I am Jane Goodall's Tanzanian monkeys typing about bananas. My fingers are Santa's little helpers. My hope is a sporadic rainfall - yet a torrential downpour in all creative environments. I am Theseus, unspooling golden yarn. Sisyphus, sweating uphill. Bukowski, scribbling away in rooming houses. A river always flowing. I am the nightmare of stagnancy and a God of Imagination.
Wednesday, December 18, 2002
Mail Today...
Package from my Pa. Every year I get a check for fifty or a hundred bucks that sadly goes to some emergency bill, rent, or porn situation.
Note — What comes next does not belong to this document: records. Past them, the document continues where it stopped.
crystal	system	theory	remark	molecular ΔE_ads (negative for binding) [eV]
bare TiC(100) surface	(dimethylamino)trimethylsilane adsorbed, 1.21 nm² of surface per supercell	r2SCAN+rVV10	not checked against measurements	-1.09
First-principles data

β-Si3N4(0001) functionalized with NH2 at 6.0/nm² and NH at 6.0/nm², band of the free N-H stretch of weakly hydrogen-bonded NH2 bonded to Si (one mode per cell) at the reacting site after the step N-HfCl3* + NH3 → N-HfCl2(NH2)* + HCl (earlier: HfCl4 binds at N-H and loses Cl as HCl), 1.5 nm² supercell by DFT (PBEsol) (remark: not checked against measurements; the product may have lower forms; rough, from few k-points) => infrared intensity (per cell, summed over both in-plane directions) 39 km/mol
amorphous SiO2 with 4.1 Si-CH3 per nm², band of the symmetric C-H stretch of CH3 bonded to Si (6 modes per cell), 1.5 nm² supercell by DFT (PBEsol) (remark: not checked against measurements; one small patch, and a learned potential made the glass) => infrared intensity (per cell, field normal to the surface) 4.3 km/mol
DFT results

1. monoclinic Ba2BiGa11O20 (010) surface (Cm, monoclinic): r2SCAN γ_surf 1.37 J/m2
{"formula": "(100) AgZn2AlSe4 surface", "sg": "I-42m", "case": "14.4 Å film", "xc": "DFT (PBEsol)", "ionization potential (IP) [eV]": 5.77}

{"formula": "amorphous Sb–Te (31 at.% Sb and 69 at.% Te)", "xc": "r²SCAN with HSE06's shift", "remark": "a learned potential made the glass", "refractive index at 1550 nm": 5.055}
{"formula": "amorphous Ge–Sb–Te–S (15 at.% Ge, 22 at.% Sb, 13 at.% Te and 50 at.% S)", "xc": "r²SCAN with HSE06's shift", "remark": "a learned potential made the glass", "refractive index at 1550 nm": 2.811}
{"formula": "amorphous Ag–Ge–Te–Se (10 at.% Ag, 26 at.% Ge, 27 at.% Te and 37 at.% Se)", "xc": "r²SCAN with HSE06's shift", "remark": "a learned potential made the glass", "refractive index at 1550 nm": 3.716}
{"formula": "amorphous Sb–Se (46 at.% Sb and 54 at.% Se)", "xc": "r²SCAN with HSE06's shift", "remark": "a learned potential made the glass", "refractive index at 1550 nm": 3.748}
{"formula": "amorphous Ge–As–Sb–Te (20 at.% Ge, 26 at.% As, 24 at.% Sb and 30 at.% Te)", "xc": "r²SCAN with HSE06's shift", "remark": "a learned potential made the glass", "refractive index at 1550 nm": 4.817}
{"formula": "amorphous Ge–Sb–S (35 at.% Ge, 15 at.% Sb and 50 at.% S)", "xc": "r²SCAN with HSE06's shift", "remark": "a learned potential made the glass", "refractive index at 1550 nm": 3.014}
{"formula": "amorphous Ge–Sb–Se (10 at.% Ge, 46 at.% Sb and 44 at.% Se)", "xc": "r²SCAN with HSE06's shift", "remark": "a learned potential made the glass", "refractive index at 1550 nm": 4.211}
{"formula": "amorphous GaGeS (atomic ratio Ga:Ge:S = 20:50:30)", "xc": "r²SCAN with HSE06's shift", "remark": "a learned potential made the glass", "refractive index at 1550 nm": 3.978}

Last year, I think i got a sweater, which my girlfriend was quick to snatch. This year, though. Oh this year. I got...check it, A phone card. Which I think is my father's way of dropping a hint. A thirty dollar card gift certificate thingy for the Olive Garden Restaurant. Which is awesome. Everybody knows I'm emaciated and bone-thin. Maybe I'll get some meat on my bones? Yeah, right. Suck it. I like being thin. I'm a wispy god doing whatever the hell I want. I'm going to save the card and put it towards their bread sticks and salads. It'll last me for eight months. I should be a supermodel. And a check too. What the hell? It's for...hold on....50 bucks. Wow. I'm a little nervous. Last time I got this much from him, he kicked me out of his house. This is making me paranoid. What's happening, Roge? And there's more!
A Santa Claus Pez and three...THREE Simpsons Burger King watches. I didn't even have to eat there.
Now this is where it makes me totally grateful and happy, but nervous.
I've written both about my affinity for Pez and my desire to purchase those Pez watches here. He has never heard me say anything about either of them.
Now what does this mean? Is my father reading this site? Did my sister tell him? Cuz' she wasn't supposed to. And he doesn't know I have this. Not that I care, but I don't like people peeking over my shoulder when I write. I know that people read it. Shit, I want them to. C'mon-you guys are going to help me get rich and famous, right? But under no condition should I ever stop to think what somebody else will think about what I just wrote. That destroys it all.
So father. If you're reading this. Tell me. So I could boot you the hell off of this thing or switch the name to Mr.stinkass.blogspot.com or something.
I love you and all, but you need to go away.
p.s. I love my presents too. Send more.